Z. Huang†, C. Sun‡, M. Purvis†, and S. Cranefield† †Departments of Computer & Information Science University of Otago Dunedin, New Zealand

‡School of Computing & Information Technology Griffith University Brisbane, Qld 4111, Australia Email:hzy@cs.otago.ac.nz, scz@cit.gu.edu.au, {mpurvis,scranefield}@infoscience.otago.ac.nz

#### Abstract

This paper proposes a novel View-based Consistency model for Distributed Shared Memory. A view is a set of ordinary data objects that a processor has the right to access in a data-race-free program. The View-based Consistency model requires that the data objects of a view are made upto-date only before a processor accesses them. Compared with other memory consistency models, the View-based Consistency model can achieve data selection without user annotation and reduce more false sharing effect.

Key Words: Distributed Shared Memory, Sequential Consistency, False Sharing

### 1 Introduction

Distributed Shared Memory (DSM) has become an active area of research in parallel and distributed computing [14, 7, 2, 5, 4, 1, 16, 17]. A DSM system provides application programmers the illusion of shared memory on top of message passing distributed systems, which facilitates the task of parallel programming in distributed systems. The goal of our research is to make the DSM systems more convenient to use and more efficient to implement [9, 16]. In this paper, we propose a View-based Consistency (VC) model for DSM, which is a significant step towards our goal.

### 2 Motivation

The consistency model of a DSM system specifies the ordering constraints on concurrent memory accesses by multiple processors, and hence has fundamental impact on DSM systems' programming convenience and implementation efficiency [15]. The Sequential Consistency (SC) model [13] has been recognized as

the most natural and user-friendly DSM consistency model. The SC model guarantees that the result of any execution is the same as if the operations of all processors were executed in some sequential order, and the operations of each individual processor appear in this sequence in the order specified by its own program. This means that in a SC-based DSM system, memory accesses from all processors may be interleaved in any sequential order which is consistent with each processor's memory access order, and the memory access orders observed by all processors are the same. One way to strictly implement the SC model is to ensure all memory updates be totally ordered and memory updates performed at one processor be immediately propagated to other processors. This implementation is correct but it suffers from serious performance problems [17].

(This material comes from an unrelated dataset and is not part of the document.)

Calculated properties

α-cristobalite SiO2(101) with 4.9 single silanols per nm², reaction O-TaCl4* + GeH4 → O-TaHCl3* + GeH3Cl (ligand swap with a co-reactant; following O-H* + TaCl5 → O-TaCl4* + HCl; the grafted Ta is bonded to one O and one OH of the surface), 1.63 nm² cell by rev-vdW-DF2//r2SCAN+rVV10 (remark: not checked against measurements) -> Ea (relative to the adsorbed state) 1.07 eV, apparent activation energy (TS relative to the separated reactants) 0.82 eV, ΔE‡_rev (adsorbed products) 0.32 eV, overall reaction barrier, maximum energy rise from any state to a subsequent state, including product desorption 1.14 eV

In practice, not all parallel applications require each processor to see all memory updates made by other processors, let alone seeing them in order. Many parallel applications regulate their accesses to shared data by synchronization, so not all valid interleavings of their memory accesses are relevant to their real executions. Therefore, it is actually not necessary for the DSM system to force a processor to propagate all its updates to every other processor (with a copy of the shared data) at every memory update time. Under certain conditions, the DSM system can select the time, the processor, and the data for making shared memory updates public to improve the performance while still appearing to be sequentially consistent. For example, consider a DSM system with four processors  $P_1$ ,  $P_2$ ,  $P_3$ , and  $P_4$ , where  $P_1$ ,  $P_2$ , and  $P_3$  share a data object x, and  $P_4$  and  $P_4$  share a data object y. Suppose all memory accesses to the shared data objects x and y are serialized among competing processors by means of synchronization operations to avoid data races. Under these circumstances, the following three basic techniques can be used: (1) **Time selection**: Updates on a shared data object by one processor are made visible to the public only at the time when the data object is to be read by other processors. For example, updates on x by  $P_1$  may be propagated outward only at the time when either  $P_2$  or  $P_3$  is about to read x. (2) **Processor selection:** Updates on a shared data object are propagated from one processor to only another processor which is the next one in sequence to read the shared data object. For example, updates on x by  $P_1$  may be propagated to only  $P_2$  (but not to  $P_3$ ) if  $P_2$  is the next one in sequence to read x. (3) Data selection: Processors propagate to each other only these shared data objects which are really shared among them. For example,  $P_1$ ,  $P_2$ , and  $P_3$  may propagate to each other only data object x(not y), and  $P_1$  and  $P_4$  propagate to each other only data object y (not x).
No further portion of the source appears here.